Dawes grew out of the band Simon Dawes, which Goldsmith started at age 15 with fellow songwriter Blake Mills. The name was a combination of the two members' partial birth names that subsequently went unused. Although Goldsmith recalls that “pretty quickly we were over the name”, he kept the Dawes bit when Mills went solo and he recruited his younger brother Griffin to play drums. Then 21, Goldsmith is now 26; Griffin is 21 and the rest of the band range in age from 23 (bassist Wylie Gelber) to 31 (keyboardist Tay Strathairn).

Dawes have already achieved more than their predecessor. Nothing Is Wrong has sparked rapturous reviews and both albums were released on the high-profile label ATO in the US. The band recently appeared on the American TV show Parenthood and covered Vince Guaraldi's classic Christmas Time Is Here for The Onion AV Club. Coming here for the first time to play Bluesfest and Boogie – not to mention those support dates with Earle and MMJ – Dawes seem destined for the kind of posh bigger rooms depicted on the cover photo of Nothing Is Wrong.

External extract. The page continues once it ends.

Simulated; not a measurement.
{"formula": "KTl2RuCl6", "space_group": "Pmmn", "property": "Mössbauer parameters", "of": {"nucleus": "99Ru"}, "method": {"name": "r²SCAN+rVV10", "program": "dft", "known_error": "In our tests its isomer shifts missed 11 measured ones by 0.06 mm/s on average, of a range of 1.9."}, "notes": ["The parameters are for atoms at rest. Velocities are for the γ ray of 89.4 keV. The coupling is eQVzz, for the excited level's tabulated quadrupole moment Q of +231 mb (Stone, IAEA, INDC(NDS)-0833, 2021).", "The hyperfine field rests on the calculated magnetic order, leaves out its orbital and dipolar parts, which can be as large, and isn't given as a value. In our tests on two oxides, with parallel spins, it was 0.9 and 2.9 times the measured one.", "The isomer shift is against Ru metal, from the density at the nucleus by a straight line that is fitted to the measured shifts of 11 sites. Four of those are complex ions, which we calculated in salts of our own choice. We haven't compared this nucleus's calculated couplings with measured ones.", "Spin–orbit coupling is left out, which can move the gradients at and beside Tl. In our tests it moved some heavy elements' by next to nothing, and Bi's in Bi₂Se₃ by over half.", "The gradients are those of the magnetic state, whose order, uneven filling of the orbitals or slight distortion can give a site a gradient or an asymmetry that the structure's symmetry forbids.", "The gradient at Ru depends on how its open d shell is filled, which spin–orbit coupling, left out here, can change. In our tests on four salts of Fe with nearly degenerate d orbitals, the splittings were mostly 1.6 to 3 times too large.", "The remaining notes are on the crystal's structure and ground state.", "Without a U, the gap in r²SCAN+rVV10 of a compound with moments on an open d shell can be several times too narrow.", "The magnetic orders were compared without spin–orbit coupling, which is strong on Ru, and can change which is lowest.", "r²SCAN+rVV10 can choose the wrong magnetic order, or give one to a crystal that really has none."], "caution": "The crystal's structure or ground state is in some doubt; see the notes after the results.", "values": {"sites": {"Ru": {"isomer_shift_mm_per_s": -0.64, "quadrupole_coupling_mm_per_s": -1.42, "Vzz_1e21_V_per_m2": -18.4, "asymmetry": 0.14, "Vzz_axis": "along c", "contact_hyperfine_field_T": null}}}, "structure": {"origin_choice": 2, "cell": {"a": 6.938, "b": 10.356, "c": 8.203}, "sites": [["K", "2a", 0.25, 0.25, 0.1858], ["Tl", "4e", 0.25, 0.0435, 0.6832], ["Ru", "2b", 0.25, 0.75, 0.3041], ["Cl", "4e", 0.25, 0.523, 0.306], ["Cl", "4f", 0.5093, 0.25, 0.8981], ["Cl", "4f", 0.509, 0.25, 0.49]], "relaxed_in": "r²SCAN+rVV10", "starting_structure": "a calculated one from the Alexandria database"}, "ground_state": {"method": "r²SCAN+rVV10", "program": "dft", "energy_above_hull_meV_per_atom": 52, "magnetic_order": "antiferromagnetic"}, "notes_on_the_results": {"notes": ["At Ru the calculation gives a contact hyperfine field of size 19.2 T.", "By Löwdin's projections, Ru's d orbitals hold 6.78 electrons, and dxy + dx²−y² − (dxz + dyz)/2 − dz² is −0.57, with z along the axis of Vzz. These counts move charge from anions to cations, so they compare only between sites with like neighbours, and to about 0.03 electron. A positive imbalance makes Vzz more positive, but uneven p orbitals, which aren't counted, often outweigh it.", "The remaining notes are on the crystal's structure and ground state.", "The ground state's band edges weren't searched for again with spin–orbit coupling, so its gap with that may be too wide."]}, "run_times": {"this_property": ["r²SCAN+rVV10 single point with electric field gradients (40 atoms, 36 k-points, spin-polarised): 2.1 min on 16 vCPUs (Intel Xeon).", "r²SCAN+rVV10 single point (40 atoms, 36 k-points, spin-polarised): 3.0 min on 16 vCPUs (Intel Xeon).", "Together these used 81 vCPU-minutes."]}}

“Yeah, playing bigger rooms and having nobody show up,” Goldsmith laughs, alluding to the lack of an audience in the photo. (Makes sense: it was taken during soundcheck). But he admits the second album's road-tested songs have proven a boon: “This record has been a transitional period for the band in a great way. We didn't know what it was gonna bring. It could easily set us back a few steps or push us forward a few steps, and we're happy to say that [the latter] seems to be what it's done.”